Startups are emotional roller coasters. One minute you feel like you’re at the highest point, changing the world and the next, everything seems like it’s falling apart and you’re rapidly going downhill screaming from the 90 degree drop.
From roller coaster rides to bungee jumping, entrepreneurs feel the same rush as adrenaline junkies. They are risk-takers and fearless in the simplest terms.
For every entrepreneur, launching a startup starts by creating something out of nothing.
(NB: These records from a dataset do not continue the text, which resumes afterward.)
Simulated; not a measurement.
{"formula": "GaN", "space_group": "P6_3mc", "property": "point defect", "of": {"defect": "C on N's site"}, "method": {"name": "r²SCAN supercell at one k-point, searched from several starting structures in PBEsol, corrected for its size, and set against HSE06's band edges, with the energies of the states that are stable or nearly so from a larger supercell of 140 atoms", "program": "VASP 6.6.1, with our DFT code for the band edges and the permittivity, and pydefect 0.10.1 for the correction", "known_error": "Twenty-four acceptors' levels were 0.26 eV from measured ones on average, and mostly too deep; formation energies were 0.5 eV off for Schottky and Frenkel pairs, nearly all in halides, and a like calculation of neutral oxygen vacancies was 0.8 eV off; those tests had no larger supercell, with which 21 acceptors' error fell from 0.22 to 0.16 eV."}, "notes": ["Charges from +1 to −1 were calculated, in a supercell of 72 atoms whose images lie 9.5 Å apart. There, at one mean-value k-point, away from Γ, VASP relaxed ten defect structures with PBEsol, and then, with r²SCAN, the best at each charge that the defect held. A relaxation stops, often at its first step in the second functional, once it is predicted to gain under 4 meV more in the first or 8 meV in the second, and that gain is counted. One that runs out of steps may have up to 50 meV left. The size correction (after Kumagai and Oba) uses a static permittivity of 9.6 to 10.6 by axis.", "N₂ is taken as no richer than at 1000 K and 1 bar, and all else is at 0 K.", "The remaining notes are on the crystal's structure and ground state.", "The gap in r²SCAN is typically 20 to 30% too narrow, by our tests."], "caution": "Some of these results are doubtful; see the notes after them.", "structure": {"cell": {"a": 3.183, "c": 5.183}, "sites": [["Ga", "2b", "1/3", "2/3", 0], ["N", "2b", "1/3", "2/3", 0.3768]], "relaxed_in": "r²SCAN", "starting_structure": "a calculated one from the Materials Project"}, "values": {"host_band_gap_eV": 3.2, "stable_charges": [0, -1], "transition_levels": [{"charges": "0/-1", "above_valence_band_eV": 0.97, "below_conduction_band_eV": 2.23}], "formation_energy_with_fermi_level_at_valence_band_top_eV": {"+1": 2.71, "0": 2.6, "-1": 3.57}, "formation_energy_with_fermi_level_in_mid_gap_eV": 1.97, "growth_for_these_energies": {"favours_the_defect": "most", "chemical_potentials_from_elements_at_0_K_eV": {"C": 0.0, "N": -1.31}, "in_equilibrium_with": ["elemental C", "elemental Ga"]}, "unpaired_electrons": {"0": 1, "-1": 0}, "capture_of_a_carrier": {"charge_before": 0, "captures": "electron", "zero_phonon_line_eV": 2.23, "relaxation_energy_eV": 0.35, "mean_phonon_energy_meV": 64, "huang_rhys_factor": 5.4, "classical_barrier_to_nonradiative_capture_eV": 2.56, "emission_peak_if_radiative_eV": 1.88, "emission_width_at_300_K_eV": 0.38}}, "measured": ["Measured on GaN (P63mc): defect level above the valence band 0.9 eV (for C, acceptor, C on N site).", "Measured on GaN (P63mc): defect level above the valence band 0.916 eV (for C, acceptor, -/0 transition level, C on N site).", "Measured on GaN (P63mc): defect level above the valence band 0.916 eV (for C, acceptor, -/0 transition, C on N site).", "Measured on GaN (P63mc): defect level below the conduction band 3.28 eV (for C, acceptor, C on N site related, n-type GaN, DLOS)."], "ground_state": {"method": "r²SCAN", "program": "our DFT code", "energy_above_hull_meV_per_atom": 0, "magnetic_order": "none"}, "notes_on_the_results": {"notes": ["Aligned by the mean electrostatic potential, HSE06's valence-band top lies 0.56 eV below r²SCAN's, and its conduction-band bottom 0.30 eV above r²SCAN's, whose gap is 2.34 eV with the supercell's settings. Unless it is said below, a deep level stays put while those edges move, so its depth changes by that edge's shift.", "With r²SCAN, VASP also relaxed the states that are stable or nearly so in a larger supercell, of 140 atoms whose images lie 12.2 Å apart, and corrected them likewise. That changed their energies by +0.08 eV at +1, +0.11 eV at 0, +0.17 eV at 0 with the hole trapped and −0.06 eV at −1. The results include those changes, while the structures, the relaxation that follows a capture and any other state's energy are the first cell's. Counting from the valence-band top, the first cell alone gave (0/−1) at 1.14 eV. A still larger cell might move (0/−1) by up to as much again, either way.", "No positive state was found to be stable in the gap (though the crossing (+1/0) lies only 0.11 eV inside the valence band).", "At a charge of −1, it has 4 Ga at 1.92 Å, where N had 4 Ga at 1.95 Å. At a charge of 0, with one unpaired electron, it has 4 Ga at 1.95 to 1.99 Å, where N had 4 Ga at 1.95 Å.", "At a charge of 0 the defect can capture an electron from the conduction-band bottom, which frees 2.23 eV. The atoms then move, by 1.0 amu^½ Å in mass-weighted distance, and give 0.35 eV to phonons, so the emission peaks at 1.88 eV. Of that relaxation, 0.16 eV is the correction for the cell's size, mostly for the ions' polarisation beyond it. The motion and its forces are only those within the cell. By the forces that set off that motion, the phonons' mean energy is 64 meV, and so the Huang–Rhys factor is 5.4. That makes the band 0.35 eV wide at half its height in the cold, and 0.38 eV at 300 K. The two states' parabolas cross 2.6 eV up, which is the classical barrier to capture without light. Any error in HSE06's gap passes into these energies. Stiff modes rule the phonons' mean energy, so the Huang–Rhys factor is a lower bound. In our tests in GaN, this method's emission peaks were 0.15 to 0.9 eV too low.", "At a charge of +1, where it isn't stable, the last carriers may be the band's own, which only so small a cell holds near the defect. Only the nearest neighbours are listed, so longer bonds may be left out. HSE06 often makes so wide a gap too narrow, by a few tenths of an eV or, in the widest, by over 2 eV, so levels may lie further from one edge or both than is given, and one just inside the true gap may be missed. The edges' error also passes into the formation energies of charged states, and of those with a shallow or localised carrier."]}, "run_times": {"this_property": ["Our DFT code, r²SCAN single point (4 atoms, 245 k-points): 5 s on 4 vCPUs (AMD EPYC).", "Our DFT code, HSE06 single point (4 atoms, 245 k-points): 9 s on 16 vCPUs (AMD EPYC).", "Our DFT code, r²SCAN single point with band energies (4 atoms, 486 k-points, bands at 4 k-points): 3 s on 4 vCPUs (AMD EPYC).", "Our DFT code, r²SCAN DFPT Γ-point phonons, permittivity and Born charges with their ground state (4 atoms, 486 k-points, 486-point k-mesh for the density and further k-points of its own for the field's response): 17 s on 4 vCPUs (AMD EPYC).", "pydefect, finite-size charge corrections, 20 runs: 2 to 4 s each on 4 vCPUs, summing to 48 s.", "Its runs, timed or not, include those on the perfect crystal, and any on an element, but not those behind its hull of competing phases."]}}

-0.35}], "agreement": {"margin": 0.23, "all methods": {"on_each_member's_sign": {"agree": 1, "disagree": 0, "too_close_to_tell": 3}, "on_each_pair's_order": {"agree": 1, "disagree": 0, "too_close_to_tell": 5}}, "LAK against r²SCAN": {"on_each_member's_sign": {"agree": 1, "disagree": 0, "too_close_to_tell": 3}, "on_each_pair's_order": {"agree": 1, "disagree": 0, "too_close_to_tell": 5}, "mean_difference": -0.0625, "mean_absolute_difference_as_percent_of_the_mean_size": null, "mean_absolute_difference_in_changes_between_members_as_percent_of_their_mean_size": null}, "HSE06 against r²SCAN": {"on_each_member's_sign": {"agree": 1, "disagree": 0, "too_close_to_tell": 3}, "on_each_pair's_order": {"agree": 1, "disagree": 0, "too_close_to_tell": 5}, "mean_difference": -0.0675, "mean_absolute_difference_as_percent_of_the_mean_size": null, "mean_absolute_difference_in_changes_between_members_as_percent_of_their_mean_size": null}}}, {"quantity": "the mean over a film of the Zn 2p shift of the most changed metal within 4 Å at charge +1, with the hole, in eV", "methods_and_checks": ["Plane-wave PAW DFT in VASP 6.6.1, with the potentials In_d, Ga_d_GW, Zn, O and H, at 450 eV, in a periodic amorphous cell of about 72 metal atoms, made self-consistent at the one k-point (¼, ¼, ¼). Each run begins with a rough one in PBEsol, which in a charged cell gives a BRMIX warning, as it starts from neutral atoms. Every run is a single point at a structure that r²SCAN relaxed in our DFT code, in a cell that a learned potential had quenched. A defect's structure is a minimum from a search about one site. It needn't be the lowest there, nor its charge the stable one. The cell has one defect for about 100 O, and a uniform background cancels any charge. Its O are matched to the perfect film's by the least movement, which also names any vacant site, and a distance from the defect is from the nearest of that site and its H. r²SCAN and LAK are meta-GGAs, and HSE06 is a screened hybrid. A shift is a core electron's binding energy, as XPS sees it, less its element's mean in the perfect cell. An initial-state shift has no hole, and is that of the depth of r²SCAN's 1s level, for the metals too. A shift with the hole comes from the cost in total energy of taking an electron from one atom's O 1s, In 3d, Ga 2p or Zn 2p shell and out of the cell, while the valence electrons relax, without spin, and the atoms and the other core electrons are held. That cost less the 1s level's depth is set against its mean over eight O, or two atoms of that metal, drawn at random from the perfect cell, and the difference is added to the initial-state shift. A defect's cell is aligned with the perfect one on the levels of the half of the atoms that lie furthest from the defect. The atoms described are any hydroxyl's O, the nearest metal to any H on metal and, where electrons are trapped, the nearby metal or pair of metals whose spheres gain most s electrons in r²SCAN. Beside an H, those must also match the metals that hold the electrons in our DFT code. In a few per cent of traps, the second metal so chosen holds little of them. If that leaves no O or no metal, the most changed one is added, which is that within 4 Å whose 1s level the defect moves most, up or down. In, Ga and Zn count as bonded to O within 2.65, 2.35 and 2.5 Å, and to H within 2.45, 2.2 and 2.25, and H to O within 1.3. An initial-state shift can have the wrong sign beside a defect: in our first 450 or so defects, r²SCAN's hole added 0.4 to 1.0 eV at a hydroxyl, and took 0.3 to 1.0 eV from a metal with trapped electrons, 0.2 ± 0.1 from a hydride's metal and 0.1 ± 0.2 from an O beside a vacancy. Beside a charged defect that was alone, with no free carriers, the shifts would be roughly 0.2 eV higher for each positive charge and lower for each negative one, which can be 100% of them, and that isn't added. The few drawn atoms leave the zero of the shifts with a hole unsure by about 0.04 eV, or 8% of a shift of 0.5 eV. In five defects' cells, a cutoff of 600 eV or four k-points moved r²SCAN's shifts by at most 0.01 eV, or 2% of their mean size. Between gases, such shifts were within about 5% of those of PySCF with all electrons, though each metal had only two or three gases. No larger cell was tried, and no second code has repeated a film. Against hydroxyls' measured O 1s shifts in eight crystalline hydroxides and oxyhydroxides, r²SCAN's were 13% (0.15 eV) off on average, mostly too small, which passes our bar of 25%. LAK's were 11% off, and HSE06's 12%. In amorphous InGaZnO₄, ZnGa₂O₄ and ZnAl₂O₄, seven separations of O 1s from a metal's line, less the same in that metal's own oxide, were 78% (0.19 eV) off in r²SCAN, which misses that bar, though the sources themselves scatter by about 0.3 eV. The shifts of metal–metal bonds in GaSe and InSe had the right sign and were 33% too small, but are too few for a test. No shift at a vacancy or a hydride was checked. Sites with no such form, which can be most of them, give no value. Two sites that lead to one form count once, and a quantity is over those that have it in all its methods. The methods share their atoms, so they can agree on a difference that is only the sample's scatter."], "members": [{"member": "In:Ga:Zn = 1:0:1, cooled at 10 K/ps", "note": "Over 7 values, with a standard error of about 0.11. In 3, the form leaves a lasting rearrangement of the film. In 1, the form relaxes to another structure in HSE06.", "r²SCAN": 0.18, "LAK": 0.17, "HSE06": 0.17}, {"member": "In:Ga:Zn = 2:1:2, cooled at 10 K/ps", "note": "Over 7 values, with a standard error of about 0.09. 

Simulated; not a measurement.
{"title": "SiH₃Cl(g) → SiH₂Cl* + H*, at neighbouring atoms of two dimers in one row (bare Ge and bare Ge) on Ge(001)-2×1", "sort": "dissociative adsorption", "process": "epitaxy on Ge from the vapour, or its doping, pretreatment or contamination", "equation": "SiH₃Cl(g) → SiH₂Cl* + H*", "surface": "Ge(001)-2×1: rows of dimers, eight to a cell. It is clean. The site is neighbouring atoms of two dimers in one row (Ge and Ge), which are bare. In the equation, * marks a group on the surface.", "molecules": ["chlorosilane"], "series": [{"series": "dissociative adsorption, as the reaction changes (crystal: Ge; face: (001)-2×1; cover of the other sites: none; at neighbouring atoms of two dimers in one row (bare Ge and bare Ge))", "what_changes": "the reaction", "here": "SiH₃Cl(g) → SiH₂Cl* + H*"}, {"series": "dissociative adsorption, as the crystal changes (reaction: SiH₃Cl(g) → SiH₂Cl* + H*; face: (001)-2×1; cover of the other sites: none; site: neighbouring atoms of two dimers in one row)", "what_changes": "the crystal", "here": "Ge, at neighbouring atoms of two dimers in one row (bare Ge and bare Ge)"}, {"series": "dissociative adsorption, as the site changes (reaction: SiH₃Cl(g) → SiH₂Cl* + H*; crystal: Ge; face: (001)-2×1; cover of the other sites: none)", "what_changes": "the site", "here": "at neighbouring atoms of two dimers in one row (bare Ge and bare Ge)"}, {"series": "dissociative adsorption, as the site's atoms change (reaction: SiH₃Cl(g) → SiH₂Cl* + H*; crystal: Ge; face: (001)-2×1; cover of the other sites: none; site: neighbouring atoms of two dimers in one row)", "what_changes": "the site's atoms", "here": "at neighbouring atoms of two dimers in one row (bare Ge and bare Ge)"}], "method": {"slab": "The slab has 7 atomic layers, and was built at the bulk's r²SCAN+rVV10 lattice constants. Its lowest two layers are held, as is the underside's ending of H. The top's reconstruction and cover were chosen, and weren't tested against others. For this record DFT relaxed all but the 64 held atoms of the slab's 144 (Ge₁₁₂H₃₂), in a periodic cell of 16.00 by 16.00 Å at 90° (2.56 nm²) that is 25 Å high.", "dft": "Plane-wave PAW DFT in our DFT code, with a cutoff of 510 eV (around which the plane waves fade out), the single k-point (0.25, 0.25), Gaussian smearing of 0.02 eV and a dipole correction. Each gas is one molecule in a box, at the same cutoff. Structures were converged on r²SCAN+rVV10's own forces, to 0.03 eV/Å unless a doubt says otherwise, by our optimiser, in which a learned potential only chooses the next point. Each energy is then a single point with a search for lower electronic states, magnetic ones included. The values in HSE06-D3(BJ), rev-vdW-DF2 and RPBE are such single points on r²SCAN+rVV10's structures, and not those methods' own minima or saddles. RPBE has no dispersion term, so can put a state that dispersion binds, as it does a large adsorbed molecule, far too high.", "search": "Paths were searched with the potential PET-MAD (PET-MAD-S 1.6, learned from r²SCAN without spin), with D3(BJ) added. From 2 choices of reacting atoms it relaxed 112 poses with the bonds half made, tried to climb from 21 of them to saddles, and drove the bonds from 10 other starts, and found 6 paths, repeats included. 4 of the lowest paths were then tried in DFT. The record gives one that runs downhill from the gas if there is one, and otherwise the lowest, preferring those without side reactions. Each saddle has a negative curvature in DFT, and was followed down on both sides. A lower path, or another reaction altogether, may exist. Any barrier between the gas and the path's start wasn't searched for in DFT.", "zero_point_terms": "They are harmonic, from the vibrations of 12 atoms at and around the reacting bonds, with all the others held.", "warnings": "The optimiser's points go through the program's interface for dynamics, which can warn of a trajectory's energy whenever the search jumps to an unrelated structure. A real change of electronic state at a given structure shows against its single point, and is then listed as a doubt."}, "known_errors": ["This sort of step missed our check against measurements. Against 5 measured activation energies of hydrides' and HCl's sticking on Si(001) and Ge(001), with zero-point terms added and the lowest of our mechanisms for each, r²SCAN+rVV10 was off by 0.35 eV on average (132% of their mean size), and too low in each. On the same structures the error was 0.32 eV (121%) in HSE06-D3(BJ), 0.25 eV (94%) in rev-vdW-DF2, 0.24 eV (88%) in RPBE. Of 4 differences over 0.3 eV between those cases, r²SCAN+rVV10 had the right sign in 4, and was off by 0.14 eV (30%) on average. An apparent activation energy of sticking is only a rough measure of the saddle's energy from the gas.", "In 94 random steps of this kind, a second search with two to four times the tries found a path more than 0.1 eV lower, or one with no barrier, in 6, where barriers averaged 1.0 eV. Six slower ones hadn't ended, and neither search can find a mechanism that wasn't among its routes.", "On our structures, mostly of non-metals, VASP's single points repeated 133 of r²SCAN+rVV10's barriers to 0.008 eV on average (1% of their mean size), and 159 reaction energies to 0.012 eV (1%). A finer k-mesh moved such values by under 0.01 eV on average (under 1%), and by 0.17 eV at most.", "Energies are electronic ones, extrapolated to no smearing, with no zero-point, thermal or entropy terms and no spin–orbit coupling. They hold for this slab and coverage, and the slab's size wasn't varied for this case."], "reacting_bonds": {"site_and_mechanism": "SiH₂Cl goes to a surface Ge atom and H to the other", "bonds_to_form": ["Si145–Ge15", "H147–Ge11"], "bonds_to_break": ["Si145–H147"]}, "outcome": "One saddle was found on the path.", "values": [{"quantity": "barrier", "definition": "The energy of the saddle less that of the path's start.", "eV": {"r²SCAN+rVV10": 0.48, "HSE06-D3(BJ)": 0.61, "rev-vdW-DF2": 0.51, "RPBE": 0.36}, "agreement": "The slab's 3 methods with dispersion span 0.13 eV, or 27% of r²SCAN+rVV10's value.", "zero_point_term_to_add_eV": {"r²SCAN+rVV10": -0.05}}, {"quantity": "saddle's energy from the gas", "definition": "The energy of the saddle less that of the reactants apart. It's negative where the saddle lies below the gas's level.", "eV": {"r²SCAN+rVV10": 0.09, "HSE06-D3(BJ)": 0.07, "rev-vdW-DF2": 0.18, "RPBE": 0.61}, "agreement": "The slab's 3 methods with dispersion agree on the sign, and span 0.11 eV. RPBE, without dispersion, has the same sign as r²SCAN+rVV10.", "zero_point_term_to_add_eV": {"r²SCAN+rVV10": -0.04}}, {"quantity": "reverse barrier", "definition": "The energy of the saddle less that of the path's end.", "eV": {"r²SCAN+rVV10": 1.47, "HSE06-D3(BJ)": 1.51, "rev-vdW-DF2": 1.22, "RPBE": 1.2}, "agreement": "The slab's 3 methods with dispersion span 0.29 eV, or 20% of r²SCAN+rVV10's value.", "zero_point_term_to_add_eV": {"r²SCAN+rVV10": -0.06}}, {"quantity": "largest rise", "definition": "Each method's own largest rise from one state to a later one, between the reactants and the products, among the states that it calculated. In r²SCAN+rVV10 it's from the path's start to the saddle.", "eV": {"r²SCAN+rVV10": 0.48, "HSE06-D3(BJ)": 0.61, "rev-vdW-DF2": 0.51, "RPBE": 0.61}, "agreement": "The slab's 3 methods with dispersion span 0.13 eV, or 27% of r²SCAN+rVV10's value.", "zero_point_term_to_add_eV": {"r²SCAN+rVV10": -0.05}}, {"quantity": "adsorption energy", "definition": "The energy of the path's start less that of the reactants apart. It's negative where the gas binds, before it reacts. Only places near the reacting sites were searched.", "eV": {"r²SCAN+rVV10": -0.4, "HSE06-D3(BJ)": -0.54, "rev-vdW-DF2": -0.33, "RPBE": 0.26}, "agreement": "The slab's 3 methods with dispersion agree on the sign, and span 0.21 eV, or 53% of r²SCAN+rVV10's value. RPBE, without dispersion, has the opposite sign to r²SCAN+rVV10.", "zero_point_term_to_add_eV": {"r²SCAN+rVV10": 0.01}}, {"quantity": "reaction energy", "definition": "The energy of the path's end less that of the reactants apart. It's negative where the step releases energy. The product is the minimum in which this path ends, and may not be the lowest.", "eV": {"r²SCAN+rVV10": -1.38, "HSE06-D3(BJ)": -1.43, "rev-vdW-DF2": -1.04, "RPBE": -0.59}, "agreement": "The slab's 3 methods with dispersion agree on the sign, and span 0.39 eV, or 28% of r²SCAN+rVV10's value. RPBE, without dispersion, has the same sign as r²SCAN+rVV10.", "zero_point_term_to_add_eV": {"r²SCAN+rVV10": 0.02}}], "rate_constants": {"about": "log₁₀ of rates in s⁻¹ over one saddle at one site, by harmonic transition-state theory. Each takes its method's energies, and r²SCAN+rVV10's quantum vibrations of the atoms that the zero-point terms cover, with those under 50 cm⁻¹ raised to that. The spread is that of the methods with dispersion. It isn't the whole error, since tunnelling, other paths, anharmonic motion and the other atoms' entropy are left out. None is given where a barrier is too low for the theory, or from a molecule that the method binds by under 3kT. They haven't been checked against measurements, and aren't rates of growth or etching.", "tables": [{"of": "From the gas over the saddle. It's for a free site and an ideal gas at 1 Torr, and holds while adsorbed molecules mostly desorb again. None is given where they would mostly fill the site.", "rates": [{"celsius": 300, "log10_per_second": {"r²SCAN+rVV10": 0.5, "HSE06-D3(BJ)": 0.6, "rev-vdW-DF2": -0.3, "RPBE": -4.1}, "spread_in_decades": 0.9}, {"celsius": 400, "log10_per_second": {"r²SCAN+rVV10": 0.7, "HSE06-D3(BJ)": 0.8, "rev-vdW-DF2": 0.0, "RPBE": -3.2}, "spread_in_decades": 0.8}, {"celsius": 500, "log10_per_second": {"r²SCAN+rVV10": 0.8, "HSE06-D3(BJ)": 0.9, "rev-vdW-DF2": 0.2, "RPBE": -2.6}, "spread_in_decades": 0.7}]}, {"of": "From the path's start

This creation is built on one’s passion, and its conception begins when the individual lists their ideas and prioritizes them in order to stay focused on their goals.
I know one thing for sure—every startup’s success is only promising if they can stand out amongst the crowd, because just like you there are thousands of budding entrepreneurs who believe they are the sole genius of their ideas.
Launching in the Sharing Economy
There are those well-known commandments to follow when launching a startup, but within the sharing economy it’s something entirely different.
In a nutshell, the sharing economy is a socioeconomic ecosystem built around the sharing of physical resources and products. It includes the shared creation, production, distribution, trade and consumption of goods and services by different people and organizations. It is reinventing not just what we consume but how we consume.
Startups such as Airbnb, Uber and Lyft who represent the epitome of the sharing economy, can turn any house into a hotel and any car into a cab, and many entrepreneurs have been hoping to discover the next peer-to-peer market they can leverage to help members monetize their possessions, talents and passions.
According to The Next Web, the sharing economy is here to stay and “taking into account all the buzz about the sharing economy, one cannot argue that this year we’ll see a dramatic change in this industry, how it works and what it means.” Many entrepreneurs are either ‘piggybacking’ onto existing peer-to-peer startups or they’re creating their own following the same trend.
Cornering the Peer-to-Peer Market
Whether your startup is building the latest app, walking dogs or a Mr. Fix It the launch of a lucrative business relies upon extensive research into the community, trust, training and efficient distribution. So, if you’re planning on being the next Airbnb, take these important steps into account.
Supply and Demand
Many entrepreneurs focus primarily on identifying the demand when launching a collaborative startup and neglect what is also important- to make sure the supply of the product matches the demand it requires. There needs to be a harmony between supply and demand.
For example, if you have a business that rents owned cars to travelers from the airport, but there isn’t a sufficient amount of vehicles to actually rent out, the concept will fall short. By taking advantage of publicity, press release distribution, social media and by word of mouth one can cultivate the supply that they may need (in this case, cars).